And it doesn’t often work successfully. It’s the hunting mentality where, to use a caveman example, the hunter goes out in the morning and hunts down food or else they’ll starve. To use an example in the auto repair world, someone comes in with their vehicle and the service advisor tells them they need $4,000 worth of repairs. The client walks out and the shop forgets about them.

The industry needs to get better at farming where the seeds are planted for tomorrow’s harvest.

“So we’ve got to get really good at follow up where someone says no,” White said during the presentation Business Boss Leader: From Creeper to Leader at the Mid-West Auto Care Alliance’s Vision and Hi-Tech Training Expo in Kansas City.

He pushed for greater exit scheduling.

“Nobody should walk out of your shop without their next appointment,” he urged. “Sometimes two: One for the repair they need in two weeks and then the service in six months. But they’re going to have appointments every time.”

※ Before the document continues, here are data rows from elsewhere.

- Ba₂O₆RuZr [Fm3̄m, No. 225]: SevenNet-l3i5 (machine-learned potential) min. optical phonon freq. at Γ (imag. as negative) 103.2 1/cm
- PMnO3 [P4mm], at 5 GPa: PBEsol mean atomic volume 10.2 Å^3/atom
- Ti6AlSiC4 [P-6m2]: rev-vdW-DF2 theoretical bandgap 0.00 eV
- Ba₂O₆RuTi [P4/mmm, No. 123]: SevenNet-l3i5 (machine-learned potential) ΔH_f -2.40 eV/atom
- zinc aluminate, 2D form: PBE (remark: without LO-TO splitting) highest optical phonon frequency at Γ 933 1/cm
- BiSbSeTe₂ [R3m, No. 160], pressure: 3 GPa: PET-MAD-S 1.6+D3(BJ) (machine-learned potential) (remark: without LO-TO splitting) highest optical phonon frequency at Γ 181 1/cm
- IrCuAl2 [Cmmm]: SevenNet-l3i5 (machine-learned potential) mean atomic volume 16.4 Å^3/atom
- Al₄Sr [I4/mmm, No. 139]: PET-MAD-S 1.6 (machine-learned potential) min. optical phonon freq. at Γ (imag. as negative) 93.89 1/cm
- CGeSi₄ [Imm2, No. 44]: PW91 (remark: doubtful) N(E) within ~0.2 eV of E_F 0.066 states/eV per atom
- Ge₄SSe₂Te [Pm, No. 6]: LDA (remark: doubtful) electron effective mass 0.33 m_0
- MoN₄Zn₃ [Pmn2₁, No. 31]: r2SCAN mean atomic volume 12.1 Å^3/atom [measured: volume 12.33 Å³/atom (295 K, diffraction)]
- VC [P-6m2]: LDA total magnetic moment per atom 0.00 Bohr magnetons per atom
- N₈Sn₆Sr [Imm2, No. 44]: WC theoretical bandgap 1.49 eV
- Mg₃NiO₉P₂ [C2/m, No. 12]: PBE+U mean atomic volume 11.4 Å^3/atom
- BrFMg [P6₃/mmc, No. 194], -1.2% strain applied along the [11̄00] axis: CHGNet 0.3.0 (machine-learned potential) mean atomic volume 23.2 Å^3/atom
- N₂O₃Si₃ [Cmc2₁, No. 36]: PBE+D3 theoretical minimum direct energy gap 3.301 eV
- Hf₂Si₈TaZr [C222, No. 21]: WC N(E) within ~0.4 eV of E_F 0.261 states/eV per atom
- Al₃EuGa [I4̄m2, No. 119], -1% biaxial strain parallel to (001): PBEsol (remark: doubtful) N(E) within ~0.2 eV of E_F 0.367 states/eV per atom, spin polarisation of the electronic states near the Fermi level 31.49 %
- B1 silver chloride: PET-OMat-S (machine-learned potential) mean atomic volume 22.0 Å^3/atom [measured: volume 21.33 Å³/atom (diffraction)]
- AlAs₂In₂P [I4̄m2, No. 119]: LDA ΔH_f -0.30 eV/atom
- C₁₀Si₈SnZr [R3m, No. 160]: PBEsol crystallographic density D_x 4.046 g/cm³, mean nearest-neighbour (NN) spacing 1.908 Å, a-axis length 3.164 Å, unit cell dimension c 78.78 Å, average distance from the Zr site to its 4 nearest neighbors 2.122 Å
- FeNi₆Pt [P4/mmm, No. 123]: PBEsol a-axis length 3.556 Å, unit cell dimension c 7.077 Å, crystallographic density D_x 11.19 g/cm³, mean nearest-neighbour (NN) spacing 2.471 Å
- AlBi₂FeO₆ [R3, No. 146], +4.5% shear deformation between [11̄00] and [0001]: PBEsol maximum site-projected spin moment 3.947 μ_B, strain energy E_s 3.465 meV/atom, τ_shear 2.041 GPa
- InScAl2N4 [R-3m]: PBEsol mean atomic volume 10.1 Å^3/atom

Because when there’s nothing on the docket for the day, the fear builds up. White called it “fear stack,” which happens when the shop owner worries about the lack of cars coming in, then the lack of money to make payroll, then fearing staff are going to leave, the shop will shut down and so on.

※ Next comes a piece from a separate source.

DFT results

Within DFT (r2SCAN), CaTiRhAgBi3 (No. 25) is found to have a magnetic moment of 0.0 Bohr magnetons per atom.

“And it’s because we want to plant the seeds today and we want to reap the harvest today — and nature doesn’t work that way,” White said.

He suggested this solution: Keep a panic button at a set number of days out. Don’t wait until you’re zero days booked out to panic — do it at five days out, or whatever set number makes sense for you.

That means marketing and doing things to attract customers all the time. Send mailers. Make calls to those you haven’t seen in a while. Do something to keep business constantly churning.

“If you do that you’ll never be slow a day in your life,” White said.